Assessing the Impact of Ice Velocity Observations on Ice Sheet Mass Loss Projections from the Amundsen Sector

Abstract

Ice streams in the Amundsen Sea Embayment (ASE) are some of most rapidly thinning in Antarctica, experiencing ocean-driven grounding-line retreat and increased mass loss. Ice streams in this sector are crucial for maintaining the stability of the West Antarctic ice sheet, which contains enough ice to raise global mean sea-level by 5.3 m. Ice sheet models are our main tool to make projections of ice sheet mass loss or volume above floatation (which is equivalent to sea level rise).
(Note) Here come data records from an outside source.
PaAs (100) [Fm-3m]/Zr3GeO8 (001) [I-42m] | ML-r2SCAN+rVV10 (remark: this method failed a lab check) | ideal work of separation: 1.86 J m-2
ZrNi2Ga/GaN (000-1) interface | ML-r2SCAN with HSE06 band edges (remark: this method failed a lab check) | n-type SBH: 1.03 eV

# ML estimates

When a (112̄) slab of In₃BiTeI₄Br₃ [P1̄] (from the bulk band edges) is calculated with ML-r²SCAN+rVV10, the valence band maximum below the vacuum level is 6.03 eV.
When CaCd₇O₈ [P2₁/c] is calculated with ML-r2SCAN, the incompressibility is 124 GPa.
When a (100) slab of ZrGa [P2₁3] is calculated with ML-r2SCAN, the γ_surf is 1.60 J m-2.
When a (121) slab of ZrFeCo [Imma] is calculated with ML-r2SCAN, the γ_surf is 2.36 J m-2.
When Ag₁₅As₃₃In₅₂ glass is calculated with ML-r²SCAN+rVV10 (remark: a learned potential made the glass), the Young's modulus is 48.1 GPa.
When a neutral vacant Te site in Cs₃TlTe₃ [C2/c] (Te-rich) is calculated with ML-r²SCAN+rVV10, the energy of formation is 1.29 eV.
When YB₁₂/SiGe(100) is calculated with ML-r2SCAN, the interfacial energy per unit area (γ_int) is 1.53 J m-2.
When a (100) slab of Na₈Zr₇Be₆N₁₆ [P4₂/m] is calculated with ML-r2SCAN, the valence band maximum below the vacuum level is 2.67 eV.
When a Pd atom occupying an Ag lattice site in K₂AgSbS₄ [Pnn2] (in the growth that favours it most) is calculated with ML-r²SCAN+rVV10 with HSE06 band edges (remark: further charges may be stable), the formation energy with the Fermi level at midgap is 0.86 eV.
We ran ML-r2SCAN on the Ta–Ti antisite pair in Ti₂TaC₂ [R3̄m] (charge: 0) and found that its site-exchange energy for two neighboring atoms is 0.05 eV.
We ran ML-r2SCAN on MnCu on amorphous ZrO2 (remark: a learned potential made the glass; this method failed a lab check) and found that its EWF is 4.09 eV.
When Sn on Bi's site in Cs5BiMo4O16 [C2/c] (in the growth that favours it most) is calculated with ML-r²SCAN with HSE06 band edges (remark: further charges may be stable), the formation energy with the Fermi level at midgap is 0.18 eV.
We ran ML-r2SCAN on KHoP4O12 [C2/c] and found that its electronic dielectric constant is 2.55.
When amorphous As₂₅Ga₂₆Se₄₉ is calculated with ML-r²SCAN+rVV10 (remark: a learned potential made the glass), the E_form is -0.35 eV atom⁻¹.
When a (021) slab of KNaAuF₆ [Cmmm] is calculated with ML-r2SCAN, the valence band maximum below the vacuum level is 7.47 eV.
When P63/mmc AuSn(10-10) on C2/c Y2GeO5(10-1) is calculated with ML-r²SCAN+rVV10 with HSE06 band edges (remark: this method failed a lab check), the electron barrier height is 1.81 eV.
We ran ML-r²SCAN+rVV10, without spin-orbit coupling, over all directions on (PH₃)(H₂S)₇(P₄S₄)₄ [P4̄] and found that its CBM effective mass is 2.71 m0.
When RaLa₂PtO₅ [P4/mbm] is calculated with ML-r2SCAN, the estimated VBM–CBM gap is 2.68 eV.
When an As atom occupying an O lattice site in NaMgBO₃ [P6₃/mmc] (in the growth that favours it most) is calculated with ML-r²SCAN with HSE06 band edges (remark: further charges may be stable), the formation energy with the Fermi level at midgap is 4.24 eV.
When amorphous La₂O₃-WO₃-HfO₂ (36.1 mol% La₂O₃ and 23.1 mol% HfO₂, balance WO₃) is calculated with ML-r²SCAN+rVV10 (remark: a learned potential made the glass), the E_form is -3.27 eV atom⁻¹.
When amorphous SiO₂-La₂O₃-TiO₂ (24.2 mol% La₂O₃ and 6.2 mol% TiO₂, balance SiO₂) is calculated with an ML model of a learned potential, the specific mass is 4.06 g/cm^3.
When KCuYF₅ [C2/c] is calculated with ML-r²SCAN+rVV10, the hole mass is 14.2 m0.
When Nd₂Ce₄O₁₁ [Cm] is calculated with ML-r2SCAN (remark: 4f levels left out), the estimated VBM–CBM gap is 2.24 eV.
When Zn(0001) on LaAlO₃(101̄0) is calculated with ML-r²SCAN+rVV10 (remark: this method failed a lab check), the interfacial cleavage energy is 0.71 J m-2.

Output of a DFT surrogate for possibly hypothetical materials.

K2UO4 (I4/mmm), Nb on U's site, in the growth that favours it most by ML-r²SCAN with HSE06 band edges (remark: further charges may be stable) -> formation energy with Fermi level in mid gap 1.62 eV
hexagonal Cu1 Po1 S7 Tb3 (P6₃) by ML-r2SCAN -> electronic permittivity 8.6
CeTc4P2 (P42/mnm) by ML-r2SCAN -> estimated band gap 0.00 eV
hexagonal AlFe$_{2}$Y (P6$_{3}$/mmc) by ML-r2SCAN -> plasma frequency 2.85 eV
monoclinic WMgO$_{4}$ (P2/c) by ML-r²SCANh (remark: without LO-TO splitting) -> highest zone-center phonon 934 cm-1
Rb8As2S (I-4) by ML-r²SCAN+rVV10 -> formation energy -0.63 eV/atom
amorphous 43.1La₂O₃–46.2ZrO₂–10.8B₂O₃ (mol%) by ML-r²SCAN+rVV10 (remark: a learned potential made the glass) -> Young's modulus 91 GPa
triclinic Sr$_{3}$P$_{4}$O$_{13}$ (P1) by ML-r2SCAN -> bulk modulus 58 GPa
ceria(111)/magnesium fluoride (100) by ML-r²SCAN+rVV10 (remark: this method failed a lab check) -> work of separation 0.94 J/m²
rhombohedral ScLiSeS (R3m) by ML-r2SCAN -> electron effective mass 0.63 m_e
cubic Bi$_{2}$Ta$_{4}$Ba$_{6}$O$_{13}$ (Pn$\bar{3}$m), (111) slab by ML-r²SCAN+rVV10 -> ionization potential 2.93 eV
tetragonal Ca$_{3}$Sb (I$\bar{4}$) by ML-PBEsol -> bulk modulus 29.4 GPa
silicon aluminum scandium oxynitride glass (Al/(Si+Al+Sc) = 0.18, Sc/(Si+Al+Sc) = 0.13, N/(N+O) = 0.18) by an ML model of a learned potential -> density 2.64 g/cm³
hexagonal HfBa$_{2}$F$_{8}$ (P6$_{3}$cm) by ML-r2SCAN -> hole mass 16.3 m_e
bilayer Ti2AsTe2 by ML-r²SCAN+rVV10 (remark: this method failed a lab check) -> work of separation 0.371 J/m²
monoclinic C$_{4}$H$_{10}$N$_{4}$Ge (P2$_{1}$) by ML-r²SCAN+rVV10 -> electron effective mass 2.9 m_e
scandium monosulfide (100)/sodium telluride (110) by ML-r²SCAN+rVV10 (remark: this method failed a lab check) -> work of separation 0.43 J/m²
orthorhombic Ni$_{3}$TcRb$_{4}$I$_{8}$Cl$_{6}$ (Pca2$_{1}$) by ML-HSE06 -> estimated band gap 1.98 eV
P63mc BeO(10-10) on Ia-3 Sc2O3(110) by ML-r²SCAN+rVV10 (remark: this method failed a lab check) -> work of separation 1.57 J/m²
tetragonal RhAg$_{28}$Cd$_{14}$Hf$_{2}$Gd$_{21}$ (I$\bar{4}$m2) by ML-r2SCAN -> shear modulus 25.9 GPa
HgAl2Te4 (Pc) by ML-HSE06 with spin-orbit coupling where it matters, averaged at 300 K, over all directions -> mean hole mass in HSE06 0.61 mₑ
Fm-3m Pt(111) on C2/c LuNbO4(110) by ML-r²SCAN+rVV10 (remark: this method failed a lab check) -> work of separation 1.19 J/m²
β-Al1.25In0.5Ga0.25O3/β-Al0.75In0.25GaO3 on β-Al0.5Ga1.5O3(010) by an ML model of a dielectric-dependent hybrid with spin–orbit coupling (remark: this method failed a lab check) -> hole barrier from the first layer into the second -0.14 eV
trigonal Mn$_{3}$Pu$_{3}$La$_{2}$SrO$_{18}$ (P$\bar{3}$1c) by ML-r2SCAN -> formation energy -2.83 eV/atom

{"formula": "hexagonal ZnO(0001)A on top of cubic Si(100), lattice match 3", "xc": "ML-r2SCAN+rVV10 with HSE06 band edges", "valence band lineup (film measured from the substrate) [eV]": -1.81}
{"formula": "a-SiO2/(Yb,Gd)Ox/a-HfO2 (Yb:Gd = 75:25 in the interlayer)", "xc": "ML-DFT-r2SCAN", "remark": "a learned potential made the glass; this method failed a lab check; the HfO2 is largely crystalline", "change in threshold voltage [V]": -0.326}
{"formula": "V2MnNa2O7", "sg": "P-421m", "xc": "ML-HSE06, on the structure from r2SCAN+U", "ε_inf": 2.91}
{"formula": "CaGe2Sb2", "sg": "R-3m", "xc": "ML-DFT-r2SCAN", "bulk modulus K [GPa]": 45.2}
{"formula": "PuNi2As4", "sg": "Fddd", "case": "(001) surface", "xc": "ML-DFT-r2SCAN", "surface formation energy [J/m2]": 0.82}
{"formula": "GaSe monolayer supported on graphite", "xc": "ML-r2SCAN+rVV10", "unrelaxed work of adhesion [J/m2]": 0.28}
{"formula": "Lu5Si3/Si(001) Schottky contact, with B segregation", "xc": "ML-DFT-r2SCAN", "γ_int [J/m2]": 0.90}
{"formula": "Cu2Ba2GeF12", "sg": "P-1", "xc": "ML-DFT-HSE06", "ε_inf": 2.29}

- Ba3SrO4 in Cmmm, interstitial Sr: ML-r2SCAN with HSE06 band edges (remark: further charges may be stable) (0/+) donor level above the valence band 3.42 eV
- B1 KH, substitutional neodymium impurity at the potassium site: ML-r2SCAN with HSE06 band edges (remark: further charges may be stable; 4f levels left out) (0/+) donor level above the valence band 3.54 eV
Machine-learning estimates for known or invented materials (not simulated directly):

Ti14Al2N3O3 [Pm-3m] | ML-r2SCAN | ε″ (interband, 1 eV) 32
La<sub>3</sub>Y<sub>4</sub>Zn<sub>2</sub>Sn<sub>3</sub>IrPt<sub>2</sub> [Pmmm, No. 47] | ML-r2SCAN | ε″ (interband, 1 eV) 26
Ta<sub>4</sub>Al [C2/m, No. 12] | ML-r2SCAN | ε″ (interband, 1 eV) 47
Y<sub>6</sub>SnSe<sub>5</sub> [C2/m, No. 12] | ML-r2SCAN | ε″ (interband, 1 eV) 4.3
TaZn<sub>6</sub>Ge<sub>5</sub>Pt<sub>3</sub> [P4/nmm, No. 129] | ML-r2SCAN | ε″ (interband, 1 eV) 32
CeCdGa<sub>2</sub>Si<sub>5</sub>Pt<sub>3</sub> [Cm, No. 8] | ML-r2SCAN | ε″ (interband, 1 eV) 29
La<sub>3</sub>CoSi<sub>3</sub> [P-1, No. 2] | ML-r2SCAN | ε″ (interband, 1 eV) 28
Ni3AgAs3 [P3m1] | ML-r2SCAN+rVV10 | ε″ (interband, 1 eV) 34
BaCa4Pt5 [P4/mmm] | ML-r2SCAN | ε″ (interband, 1 eV) 40
PdSe3 [Cmcm] | ML-r2SCAN+rVV10 | ε″ (interband, 1 eV) 23
Sr<sub>7</sub>La<sub>2</sub>Mg<sub>3</sub>Pd<sub>21</sub> [R-3m, No. 166] | ML-r2SCAN | ε″ (interband, 1 eV) 33
ScTi<sub>2</sub>Zn [Cmcm, No. 63] | ML-r2SCAN | ε″ (interband, 1 eV) 38
LaHf6Sn2Pt11 [Immm] | ML-r2SCAN | ε″ (interband, 1 eV) 32
TaNi<sub>3</sub> [P6<sub>3</sub>/mmc, No. 194] | ML-r2SCAN | ε″ (interband, 1 eV) 28
CaZr<sub>4</sub>Zn<sub>6</sub>Sb<sub>4</sub>C<sub>4</sub> [P-31m, No. 162] | ML-r2SCAN | ε″ (interband, 1 eV) 16
Tc₂CrNbTi₂C₄ [I4mm] | ML-r2SCAN | ε″ (interband, 1 eV) 34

formula; space group; case; method; remark; transition level above valence band (0/-1) [eV]
monoclinic Ge7N8; #8; germanium vacancy; ML-HSE06 hybrid DFT; further charges may be stable; 1.2
CuNiSbS3; P212121; Ni on Sb's site; ML-r2SCAN with HSE06 band edges; further charges may be stable; 0.7
monoclinic BiXeF7; #14; interstitial fluorine; ML-HSE06 hybrid DFT; further charges may be stable; 2.0
tetragonal ordered Mg0.25Zn0.75S; #121; lithium incorporated on the zinc sublattice; ML-r2SCAN with HSE06 band edges; further charges may be stable; 0.5
orthorhombic Li2MgBr4; #65; zinc incorporated on the lithium sublattice; ML-HSE06 hybrid DFT; further charges may be stable; 4.4
monoclinic CaLuGa3S7; #4; nitrogen incorporated on the sulfur sublattice; ML-DD-RSH-CAM; further charges may be stable; 0.9
alpha-Li5AlO4; -; nitrogen incorporated on the oxygen sublattice; ML-r2SCAN with HSE06 band edges; further charges may be stable; 3.4
hexagonal WO2; #194; titanium incorporated on the tungsten sublattice; ML-HSE06 hybrid DFT; further charges may be stable; 0.5
monoclinic Pa2O5; #8; rhenium incorporated on the protactinium sublattice; ML-HSE06 hybrid DFT; further charges may be stable; 3.3
Ba2Mg2ScBiO7; Pc; Bi vacancy; ML-r2SCAN with HSE06 band edges; further charges may be stable; 0.9
tetragonal ZnGa2O4; #91; zinc on the gallium site; ML-r2SCAN with HSE06 band edges; further charges may be stable; 1.2
hexagonal K6Na3GaSb4; #194; rhenium incorporated on the antimony sublattice; ML-DD-RSH-CAM; further charges may be stable; 1.6
tetragonal MgAs4; #92; interstitial magnesium; ML-HSE06 hybrid DFT; further charges may be stable; 1.6
rhombohedral NaNbO3; #148; hydrogen at an interstitial site; ML-DD-RSH-CAM; further charges may be stable; 5.9
monoclinic Pt2GaSe5F; #11; gallium vacancy; ML-HSE06 hybrid DFT; further charges may be stable; 0.4
orthorhombic BaSc2Te4; #62; potassium incorporated on the barium sublattice; ML-DD-RSH-CAM; further charges may be stable; 0.0
monoclinic C4H5AgN2; #14; hydrogen vacancy; ML-HSE06 hybrid DFT; further charges may be stable; 3.2
monoclinic PdSeO3; #12; carbon incorporated on the oxygen sublattice; ML-DD-RSH-CAM; further charges may be stable; 2.3
rhombohedral Ba2AlRuO6; #166; oxygen vacancy; ML-HSE06 hybrid DFT; further charges may be stable; 2.2
tetragonal BeZnS2; #115; sulfur vacancy; ML-r2SCAN with HSE06 band edges; further charges may be stable; 3.2
orthorhombic ordered Y2Mg0.75Hg0.25Se4; #62; phosphorus incorporated on the selenium sublattice; ML-r2SCAN+rVV10 with HSE06 band edges; further charges may be stable; 0.6
Mg2P2Se6; R-3; C on Se's site; ML-DD-RSH-CAM; further charges may be stable; 1.6
K3BAs2; C2/c; Mo on As's site; ML-r2SCAN+rVV10 with HSE06 band edges; further charges may be stable; 1.6
Ga2SbAs; P-4m2; C on As's site; ML-r2SCAN+rVV10 with HSE06 band edges; further charges may be stable; 0.0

Approximate values from a learned model for real and hypothetical materials (not first-principles results)

* InAs/Al0.5625Ga0.4375As0.0625Sb0.9375 interface, strained to GaSb (001): ML-HSE06+SOC (remark: this method failed a lab check) electron barrier from InAs into Al0.5625Ga0.4375As0.0625Sb0.9375 1.34 eV
* Zn0.8125Mg0.1875Se0.0625Te0.9375/Cd0.125Mg0.875S0.625Se0.375 interface, strained to GaSb (001): ML-HSE06+SOC (remark: this method failed a lab check) electron barrier from Zn0.8125Mg0.1875Se0.0625Te0.9375 into Cd0.125Mg0.875S0.625Se0.375 -0.34 eV
* GaP/GaAs1−xPx (x = 0.5625) interface, strained to Al0.5625Ga0.4375As (110): ML-HSE06+SOC (remark: this method failed a lab check) electron barrier from GaP into GaAs0.4375P0.5625 0.08 eV
* In0.1875Al0.125Ga0.6875As0.625P0.375/AlAs interface, strained to InP (001): ML-HSE06+SOC (remark: this method failed a lab check) electron barrier from In0.1875Al0.125Ga0.6875As0.625P0.375 into AlAs 0.20 eV
* AlxGa1−xP (x = 0.75)/AlxGa1−xAs (x = 0.5) interface, strained to GaAs (001): ML-HSE06+SOC (remark: this method failed a lab check) electron barrier from Al0.75Ga0.25P into Al0.5Ga0.5As 0.58 eV
* InxGa1−xSb (x = 0.3125)/In0.75Al0.25As0.75Sb0.25 interface, strained to InAs (001): ML-HSE06+SOC (remark: this method failed a lab check) electron barrier from In0.3125Ga0.6875Sb into In0.75Al0.25As0.75Sb0.25 -0.43 eV
* ZnxMg1−xS (x = 0.1875)/InxGa1−xP (x = 0.8125) interface, strained to ZnSe (001): ML-HSE06+SOC (remark: this method failed a lab check) electron barrier from Zn0.1875Mg0.8125S into In0.8125Ga0.1875P -0.63 eV
* GaP1−xSbx (x = 0.4375)/In0.3125Al0.6875As0.125P0.875 interface, strained to GaAs (001): ML-HSE06+SOC (remark: this method failed a lab check) electron barrier from GaP0.5625Sb0.4375 into In0.3125Al0.6875As0.125P0.875 -0.36 eV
Within ML-RPBE, the (100) face of cubic AlSc$_{3}$ (No. 221) is found to have a RPBE ΔE$_{ads}$(*O) of -3.61 eV. The (11$\bar{2}$3) face of rhombohedral K$_{2}$O$_{6}$TeZr (No. 148) was studied in an ML model of the study of adsorption in HSE06 (starting from r2SCAN's structures), where its ΔE_S* (HSE06) equals 0.06 eV. Within an ML model of the study of adsorption in HSE06+D4 (starting from r2SCAN's structures), the (011) face of triclinic ordered GaAs$_{0.5}$P$_{0.5}$ (No. 1) is found to have an adsorption energy of hydrogen from HSE06 with the D4 dispersion correction of 0.25 eV. Within an ML model of the study of adsorption in HSE06 (starting from r2SCAN's structures), the (001) face of tetragonal As$_{4}$CuFe$_{3}$Mn$_{4}$ (No. 129) is found to have an E$_{ads}$ of H$_{2}$O (HSE06) of -0.48 eV. The (100) surface of NiAlGe (P21) was studied in ML-RPBE, where its CO adsorption energy (RPBE) equals -0.89 eV. Within an ML model of the study of adsorption in HSE06+D4 (starting from r2SCAN's structures), the (100) surface of HfO2 (P42/mnm) is found to have an adsorption energy of hydrogen from HSE06 with the D4 dispersion correction of 1.21 eV. The (001) surface of ZrRe6Ge (P4/mmm) was studied in ML-r2SCAN meta-GGA, where its DFT-r2SCAN HCOO adsorption energy equals -2.41 eV. The (010) surface of Ce3Zn13CoB4 (Cm) was studied in ML-RPBE, where its RPBE ΔE$_{ads}$(*H) equals -0.53 eV.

# Surrogate-model predictions (not simulated directly)

With ML-r2SCAN meta-GGA, we obtain for rhombohedral SrRuGa2 in R-3m an interband ε2 (1.25 eV) of 21.7.

Calculations on monoclinic ScSZn3 in P2_1/m with ML-r2SCAN meta-GGA yield an interband ε2 (1.25 eV) of 24.9.

With ML-r2SCAN meta-GGA, we obtain for Mg2AgTa5 in Pbam an interband ε2 (1.25 eV) of 36.8.

Calculations on Mo5CrGa2 in P-4m2 with ML-r2SCAN meta-GGA yield an interband ε2 (1.25 eV) of 43.6.

With ML-r²SCAN+rVV10, we obtain for rhombohedral La5CoAs4 in R-3m an interband ε2 (1.25 eV) of 10.8.

Calculations on tetragonal Y2PtGaC in P4/mmm with ML-r2SCAN meta-GGA yield an interband ε2 (1.25 eV) of 20.0.

Calculations on Mn4Ag3Ga2 in C2/m with ML-r2SCAN meta-GGA yield an interband ε2 (1.25 eV) of 28.8.

With ML-r2SCAN meta-GGA, we obtain for orthorhombic Ca2Mg2Sc3NiAg6 in Cmmm an interband ε2 (1.25 eV) of 15.6.

With ML-r2SCAN meta-GGA, we obtain for rhombohedral Zr2VRe3 in R-3m an interband ε2 (1.25 eV) of 41.8.

Calculations on Zr2VZn in P4/mmm with ML-r2SCAN meta-GGA yield an interband ε2 (1.25 eV) of 26.0.

With ML-r2SCAN meta-GGA, we obtain for monoclinic Pt3Au7 in C2/m an interband ε2 (1.25 eV) of 25.6.

Calculations on La5Y3Mn2B60 in P4/mmm with ML-r2SCAN meta-GGA yield an interband ε2 (1.25 eV) of 9.0.

With ML-r2SCAN meta-GGA, we obtain for Sr3Ni6Sn5 in C2/m an interband ε2 (1.25 eV) of 21.5.

With ML-r2SCAN meta-GGA, we obtain for Ni5Au7In11 in Cmcm an interband ε2 (1.25 eV) of 30.6.

Calculations on V4Zn2Rh9Au9 in Fmm2 with ML-r2SCAN meta-GGA yield an interband ε2 (1.25 eV) of 50.5.

With ML-r2SCAN meta-GGA, we obtain for orthorhombic MgCr6P4 in Pbam an interband ε2 (1.25 eV) of 25.5.

With ML-r2SCAN meta-GGA, we obtain for orthorhombic CaMg4Co2 in Cmmm an interband ε2 (1.25 eV) of 28.5.

Calculations on orthorhombic Ba2Ru2Ir3B4 in Fmmm with ML-r2SCAN meta-GGA yield an interband ε2 (1.25 eV) of 18.6.

Calculations on ZrMo6Te8 in R-3 with ML-r²SCAN+rVV10 yield an interband ε2 (1.25 eV) of 8.7.

Calculations on orthorhombic La4AuGe3 in Pmm2 with ML-r2SCAN meta-GGA yield an interband ε2 (1.25 eV) of 20.9.

With ML-r2SCAN meta-GGA, we obtain for tetragonal ScRh2Si in P4/mmm an interband ε2 (1.25 eV) of 18.0.

With ML-r2SCAN meta-GGA, we obtain for tetragonal Al3Cu3Au2N2 in I4/mmm an interband ε2 (1.25 eV) of 15.6.

With ML-r2SCAN meta-GGA, we obtain for tetragonal Ta5W2C5 in P4/nmm an interband ε2 (1.25 eV) of 30.9.

Calculations on monoclinic La7Ir5 in C2/m with ML-r2SCAN meta-GGA yield an interband ε2 (1.25 eV) of 21.4.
Estimates, from a fitted model

Columns: ML-estimated hardness [HV]; ML-estimated bulk modulus [gigapascals]; ML-estimated Hill shear modulus [GPa]; ML-estimated thermal conductivity [W m⁻¹ K⁻¹]
Ca4Rh3Si5 | 677 85 49.6 16.0
SrHoCuS3 | 290 63 33.7 1.57
Zr3.3Ge0.7 | 665 108 57 9.7
Fm-3m Y0.97Ti0.03H1.9 | 400 81 54 30.6
PdAsCo | 250 155 46.6 12.3
Hg3S2 | 72 28.2 13.1 0.62
PrSn2.4Pb0.6 | 130 54 21.2 18.8
Al2ZnGe2 | 460 69 34.6 11.8
Pr0.15Nd2.85Ga5O12 | 1200 164 74 5.1
CaSmCuS3 | 290 64 32.7 1.47
Er3SnC | 566 93 70 16.3
BaLiNdS3 | 270 50.1 29.4 1.47
Dy0.8Tb0.2 | 57 39.9 23.3 8.0
TaNbPdMgW | 596 174 69 25.5
Cmcm RhB | 1400 262 109 38.7
YbSn2 | 160 53 29.6 19.4
Ir0.989Pt0.009Os0.01Sb0.993S0.993 | 1300 160 89 9.7
Ti0.21Mo0.79C | 2500 332 206 35.4
TbNi9Si4 | 900 177 78 12.6
HfMnPrTiNbC5 | 1900 198 133 9.1
Cu0.05As1.9S0.145Te2.755 | 120 31.5 17.6 0.86
Nd2B3 | 1000 110 67 19.8
BaCuNdS3 | 280 56 30.6 1.15
Mo5B3 | 2200 305 171 40.5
A fitted model's guesses for known or invented materials (not calculations)

[ML-HSE06] Mg3Be4Te4Se3 [P21]: predicted direct band gap = 3.32 eV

Standard methodologies consist of constraining model parameter fields using satellite observations, and then simulating model response to climate forcing. However, to date there is no comprehensive assessment of how sensitive these projections are to different satellite products or to spatial variations in ice velocity observations, or changes in the spatial distribution of unknown model parameters.   Mapping the sensitivity of ice streams to a given set of model inputs can be done using an ensemble of simulations and running the model workflow tens (or hundreds) of thousands of times. Automatic Differentiation (AD) and data assimilation, however, provides an efficient method to perform this analysis and get these sensitivity maps at the scale of the model’s mesh. Here we use the ice sheet model Fenics_ice and its AD capabilities to construct maps of the sensitivity of volume above floatation to changes in the calibrated unknown model parameters, as well as changes in ice velocity observations. Our preliminary results show that the sea level rise forecast is more sensitive to ice velocity changes at the grounding line and to changes to the basal drag coefficient at those same locations.